T is a scaler quantity while E is a vector quantity. $$\eqalign{ & T = T(x,y,z) \cr & \nabla = \left( {{\partial _x},{\partial _y},{\partial _z}} \right) \cr & E = \vec E = \left( {{E_x},{E_y},{E_z}} \right) \cr & \nabla T = \left( {{\partial _x}T,{\partial _y}T,{\partial _z}T} \right) \cr & \nabla \bullet E = {\partial _x}{E_x} + {\partial _y}{E_y} + {\partial _z}{E_z} \cr} $$

Answer 3

for a scalar field $T, \nabla T$ represents the direction in which most of the change in $T$ will occur. for a vector field $E, \nabla \cdot E = div\ E$ represent the rate of change of flux of $E$ over a infinitesimal close surface to the volume. that is $$ dT = \nabla T \cdot dx,\, div \, E = \nabla \cdot E = \frac{\int_S E.dS}{dV} $$

Answer 4

The notation $\vec{\triangledown} \cdot \vec{E}$ is taking a bit of a liberty with the mathematical 'del' operator and the dot product operation.

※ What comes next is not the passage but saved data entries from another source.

r2SCAN+D3(BJ) run on Ga2AlN3 (C2221), neutral H interstitial, 48-atom cell, from the pure elements finished: formation energy = 3.4 eV
MACE-MPA-0 (machine-learned potential) run on Cr3Co (Pm-3n), neutral cobalt-on-chromium antisite defect (CoCr), Cr-rich case, periodic cell with 32 atoms finished: formation energy = -0.5 eV
PBEsol run on Pd3Cu5 (Cmmm), neutral palladium vacancy (VPd) (next to 10 Cu and 2 Pd), Cu-rich case, periodic cell with 32 atoms finished: formation energy = 1.4 eV
PET-OMat-S (machine-learned potential) run on CrRh4Ga3 (R-3m), neutral gallium-on-rhodium antisite defect (GaRh) (8-fold site), pure-element reservoirs, 32-atom supercell finished: formation energy = 1.7 eV
BEEF-vdW run on CrGe2F6 (P-1), neutral chromium vacancy (VCr), pure-element reservoirs, 36-atom supercell (remark: doubtful: it includes the strain energy of another functional's geometry) finished: formation energy = 0.1 eV
HSE06 run on VW4Ge2Si8 (Fmm2), neutral vanadium-on-germanium antisite defect, pure-element reservoirs, 45-atom supercell (remark: doubtful: it includes the strain energy of another functional's geometry) finished: formation energy = 0.6 eV
PBEsol run on Ca2HfPt4Ga3 (P-4m2), neutral hafnium-on-platinum antisite defect (HfPt) (site 1 of 3), pure-element reservoirs, 30-atom supercell finished: formation energy = 1.7 eV
r2SCAN run on Ti2CrCN2 (I4mm), neutral N interstitial, 30-atom cell, from the pure elements (remark: not the ground state) finished: formation energy = 3.4 eV
PBEsol run on Hf2TaMoSi2 (Pmc21), neutral molybdenum-on-hafnium antisite defect (MoHf) (9-fold site), pure-element reservoirs, 24-atom supercell finished: formation energy = 1.8 eV
HSE06 run on CsNiC2N2Br (I4/mmm), neutral C-on-N antisite, 28-atom cell, from the pure elements finished: formation energy = 4.2 eV
PBEsol run on BaCu2Al3 (Cmcm), neutral barium vacancy (VBa), pure-element reservoirs, 24-atom supercell finished: formation energy = 2.4 eV
r2SCAN run on Sn3Si13 (Cm), neutral tin vacancy (VSn) (site 1 of 3), Si-rich case, periodic cell with 32 atoms (remark: doubtful) finished: formation energy = 3.0 eV
PBEsol run on Cd3InAlO6 (R3m), neutral cadmium vacancy (VCd) (site 1 of 3), pure-element reservoirs, 33-atom supercell finished: formation energy = 4.9 eV
PBEsol run on YbNi2 (Fd-3m), neutral Yb-on-Ni antisite, 24-atom cell, Yb-rich (remark: doubtful) finished: formation energy = 1.5 eV
PBEsol run on Ag6TaNbS8 (P-4m2), neutral niobium-on-silver antisite defect (NbAg) (site 2 of 3), pure-element reservoirs, 32-atom supercell finished: formation energy = 0.5 eV
PET-OMAD-S (machine-learned potential) run on Hf2Zr2NbS10 (P3m1), neutral sulfur vacancy (VS) (site 1 of 10), pure-element reservoirs, 45-atom supercell (remark: doubtful: it includes the strain energy of another functional's geometry) finished: formation energy = 2.9 eV
HSE06 run on CoNiW2P4 (P-3m1), neutral nickel-on-cobalt antisite defect (NiCo), pure-element reservoirs, 32-atom supercell (remark: doubtful: it includes the strain energy of another functional's geometry) finished: formation energy = -0.2 eV
SOGGA run on Hf2ZrS4Te2 (P3m1), neutral zirconium vacancy (VZr), pure-element reservoirs, 36-atom supercell (remark: doubtful: it includes the strain energy of another functional's geometry) finished: formation energy = 4.8 eV
vdW-DF3-opt1 run on In2B2PAs3 (Cm), neutral boron vacancy (VB) (site 1 of 2), pure-element reservoirs, 32-atom supercell (remark: doubtful: it includes the strain energy of another functional's geometry) finished: formation energy = -1.3 eV
r2SCAN run on Ba3Rh2O7 (I4/mmm), neutral Ba vacancy (12-fold site), 24-atom cell, from the pure elements finished: formation energy = 7.7 eV
r2SCAN+rVV10 run on V2Ni9Ge (P4/mmm), neutral vanadium vacancy (Vac_V), pure-element reservoirs, 48-atom supercell (remark: doubtful: it includes the strain energy of another functional's geometry) finished: formation energy = 1.4 eV
SevenNet-l3i5 (machine-learned potential) run on RbZn4As3 (P4/mmm), neutral Rb vacancy, 32-atom cell, from the pure elements finished: formation energy = 1.7 eV
WC run on Ta2Ir2AlSb (Fdd2), neutral antimony self-interstitial (Sb_i), pure-element reservoirs, 24-atom supercell (remark: doubtful: it includes the strain energy of another functional's geometry) finished: formation energy = 3.0 eV
MACE-MPA-0 (machine-learned potential) run on Mg3S2Se (Cc), neutral Mg vacancy (site 3 of 3), 48-atom cell, from the pure elements finished: formation energy = 4.2 eV
r2SCAN+SOC run on Ca2Pt3CuAl4 (P-4m2), neutral platinum vacancy (VPt) (4-fold site), pure-element reservoirs, 30-atom supercell (remark: doubtful: it includes the strain energy of another functional's geometry) finished: formation energy = 2.4 eV
MACE-MPA-0+D3(BJ) (machine-learned potential) run on Hg6SeTe5 (P2), neutral selenium-on-tellurium antisite defect (SeTe) (site 2 of 3), pure-element reservoirs, 24-atom supercell finished: formation energy = -0.2 eV
HSE06 run on Ta3W2Mo4 (P-3m1), neutral molybdenum vacancy (VMo) (next to 4 Ta and 4 W), pure-element reservoirs, 36-atom supercell (remark: doubtful: it includes the strain energy of another functional's geometry) finished: formation energy = 4.1 eV
MACE-MPA-0 (machine-learned potential) run on BaSn2O3 (Pca21), neutral O vacancy (site 3 of 3), 24-atom cell, from the pure elements finished: formation energy = 4.4 eV
PET-OMat-S (machine-learned potential) run on MnSn4Te5 (I4), neutral copper interstitial defect (Cu_i), pure-element reservoirs, 30-atom supercell (remark: not the ground state) finished: formation energy = 0.8 eV
r2SCAN run on LaIr2Ga2 (I4/mmm), neutral gallium vacancy (VGa), pure-element reservoirs, 25-atom supercell finished: formation energy = 3.0 eV
HSE06 run on InBPAs (Pmm2), neutral indium vacancy (VIn), pure-element reservoirs, 32-atom supercell (remark: doubtful: it includes the strain energy of another functional's geometry) finished: formation energy = 0.6 eV
r2SCAN+rVV10 run on Ga8Te3Se4S (Pm), neutral sulfur-on-tellurium antisite defect (STe) (site 2 of 3), pure-element reservoirs, 32-atom supercell finished: formation energy = -0.8 eV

As you probably know, the dot product of two vectors is defined by:

$\vec{\mathbf{a}} = (a_{1}, a_{2}, ..., a_{n}) $ ; $\vec{\mathbf{b}} = (b_{1}, b_{2}, ..., b_{n}) $

$\vec{a} \cdot \vec{b}$ = $a_{1}b_{1} + a_2b_2 + ... + a_{n}b_{n} $

Furthermore the 'Del' operator is loosely defined as:

$\vec{\triangledown } = (\frac{\delta }{\delta x_{1}}, \frac{\delta }{\delta x_{2}}, ... , \frac{\delta }{\delta x_{n}})$

So, $\vec{\triangledown} \cdot \vec{E}$ can be interpreted to mean:

$ \frac{\delta }{\delta x_{1}}E_{1} + \frac{\delta }{\delta x_{2}}E_{2} + ... +\frac{\delta }{\delta x_{n}}E_{n} $

The key difference being that the result of this form is a scalar, while the typical gradient operator ($\vec{\triangledown} \vec{E}$) returns a vector. Also notice, as is pointed out in the comments earlier, that the gradient operation produces a vector function in t variables when it acts on a scalar function of t variables, but the operation $\vec{\triangledown} \cdot \vec{F}$ always acts on a vector field which can be in any number of variables.